#### Task prompt
Take every line from the entries below that includes the word "imaginary" and copy it.

#### Listed records
ordered Mg0.5Hg0.25Zn0.25S (P3m1) (at 4 GPa) was studied in DFT (PBEsol), where its lowest zone-center optical phonon frequency (negative if imaginary) equals 21.49 cm^-1.

Within HSE06 hybrid DFT, ordered Cs0.5Rb0.5NaSe (P4mm) is found to have a theoretical band gap of 2.91 eV.

Within r2SCAN0, Al3PAs2 (Imm2) is found to have a theoretical lowest direct band-gap energy E_dir of 3.182 eV.

YScAu2Ge2 (P3m1) (+0.8% biaxial strain in the (0001) plane) was studied in DFT (PBEsol) (remark: doubtful: the average over energy may be far from the value at the Fermi level itself, and can even change the other way), where its density of states N(E) averaged over approximately EF ± 0.2 eV equals 0.267 states/eV per atom.

NaAgHgSiSeTe3 (P1) was studied in PET-OMat-S (machine-learned potential), where its Debye temperature derived from elastic moduli equals 113.5 K.

BePbSn2Te4 (P2/m) was studied in PET-OMAD-S (machine-learned potential), where its Hill-averaged shear modulus GH equals 20.33 GPa, its Hill-averaged Young's modulus equals 53.39 GPa, its ν (Hill average) equals 0.313, its polycrystalline longitudinal elastic wave velocity vl equals 3.252 km s⁻¹, its polycrystalline transverse sound velocity equals 1.697 km s⁻¹ and its Debye temperature derived from elastic moduli equals 185.4 K.

Within DFT (PBEsol), Nb3C2 (P4/mbm) is found to have a bulk modulus B0 of 278 GPa.

Within r2SCAN meta-GGA, Ba3InO (Pm-3m) (remark: without LO-TO splitting) is found to have a highest optical phonon frequency at Γ of 154 cm^-1.

Sr3FeO (Pm-3m) was studied in DFT (PBEsol), where its lattice parameter a equals 5.048 Å, its ρ equals 4.320 g/cc, its mean NN distance equals 2.733 Å and its mean separation ⟨d⟩ between iron and its 12 closest neighbors equals 3.570 Å.

ordered In0.5Al0.5N (Pmn2_1) was studied in r2SCAN+D3(BJ)+SOC, where its average volume per atom equals 12.6 Å³/atom.

CsTlO2 (R-3m) (-2.25% biaxial strain in the (0001) plane, other dimensions held) was studied in DFT (PBEsol), where its strain energy per atom equals 12.90 meV/atom and its average in-plane normal stress (+ tensile, − compressive) equals -5.070 GPa.

Within DFT-LDA, Cu3AsSe4 (P-43m) is found to have an average volume per atom of 20.7 Å³/atom.

Experiment gives BaZrO3 (cubic perovskite, Pm-3m) a highest zone-centre phonon of 520 cm⁻¹ (ceramic, IR spectroscopy). BaZrO3 (R-3c) was studied in DFT (PBEsol) (remark: without LO-TO splitting), where its highest optical phonon frequency at Γ equals 790 cm^-1.

SrCu2Te2 (I4/mmm) was studied in PET-MAD-S 1.6+D3(BJ) (machine-learned potential) (remark: without LO-TO splitting), where its highest optical phonon frequency at Γ equals 150 cm^-1.

Within DFT (PBEsol), TiTaMnNi (F-43m) is found to have a density of states N(E) averaged over approximately EF ± 0.2 eV of 1.086 states/eV per atom and a mean Fermi speed of 2.884 10⁵ m/s.

Within DFT (PBEsol), CuBSSe (I2_12_12_1) is found to have an E_form of -0.27 eV/atom.

Within rev-vdW-DF2, La4Sb3As (Pm-3m) (remark: doubtful: it includes the strain energy of another functional's geometry) is found to have an E_form of -1.32 eV/atom.

TlInSeCl6 (I-4) (-2.4% uniaxial strain along [001]) was studied in r2SCAN meta-GGA, where its average ε∞ equals 4.549 and its long-wavelength index of refraction (isotropic average) equals 2.133.

Within PBEsol+SOC, Rb2MnI5Br (I4mm) is found to have a density of states N(E) averaged over approximately EF ± 0.2 eV of 0.309 states/eV per atom, a maximum site-projected spin moment of 3.333 Bohr magnetons and a largest single-atom μ_orb (magnitude) of 0.099 Bohr magnetons.

Within DFT-LDA, WMo2 (Cmme) is found to have an average volume per atom of 15.2 Å³/atom.

Within rVV10, ordered HfS0.5SeTe0.5 (P3m1) (-0.75% uniaxial strain along [11-20]) is found to have a lowest zone-center optical phonon frequency (negative if imaginary) of 20.72 cm^-1.

Within DFT-LDA, K2TeBr4I2 (I4/mmm) is found to have an average volume per atom of 34.3 Å³/atom.

Within DFT-LDA, ZnSiS3 (R-3) (remark: doubtful: it relaxed to a cell whose proportions differ from the given one's by over 8%; without LO-TO splitting) is found to have a highest optical phonon frequency at Γ of 468 cm^-1.

Within LDA+SOC, GaBr2I (P-1) (at 2 GPa) is found to have a theoretical lowest direct band-gap energy E_dir of 2.229 eV.

CaAg2SiSTe3 (Cm) was studied in BEEF-vdW, where its E_form equals -0.52 eV/atom.

CaIrSn (P4/nmm) was studied in TASK, where its density of states N(E) averaged over approximately EF ± 0.2 eV equals 0.415 states/eV per atom.

FrCdCl3 (Pm-3m) was studied in HSE06 hybrid DFT, where its E_form equals -1.60 eV/atom.

Cu4Hg2SiGeS8 (Pm) was studied in DFT (PBEsol), where its reciprocal of the direction-averaged inverse hole effective mass equals 0.282 m_0, its Hill-averaged shear modulus GH equals 29.86 GPa, its Hill-averaged Young's modulus equals 79.81 GPa, its ν (Hill average) equals 0.336 and its polycrystalline longitudinal elastic wave velocity vl equals 4.689 km s⁻¹.

Within DFT (PBEsol), Ba2LuAsO6 (Fm-3m) (remark: doubtful) is found to have a reciprocal of the direction-averaged inverse hole effective mass of 1.638 m_0.

Within r2SCAN meta-GGA, Ag2P2O7 (C2/m) is found to have an average volume per atom of 12.7 Å³/atom.

Within r2SCAN meta-GGA, Ti3Ta2NbW3Al3 (Imm2) (remark: doubtful: differences from other cells or methods may come from unequal k-meshes, smearings or other settings) is found to have a highest Gamma-point phonon wavenumber of the calculated cell of 346.0 cm^-1.

Ni3InAl2 (P4/mmm) was studied in optB88-vdW, where its average volume per atom equals 13.2 Å³/atom.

#### Response area
ordered Mg0.5Hg0.25Zn0.25S (P3m1) (at 4 GPa) was studied in DFT (PBEsol), where its lowest zone-center optical phonon frequency (negative if imaginary) equals 21.49 cm^-1.
Within rVV10, ordered HfS0.5SeTe0.5 (P3m1) (-0.75% uniaxial strain along [11-20]) is found to have a lowest zone-center optical phonon frequency (negative if imaginary) of 20.72 cm^-1.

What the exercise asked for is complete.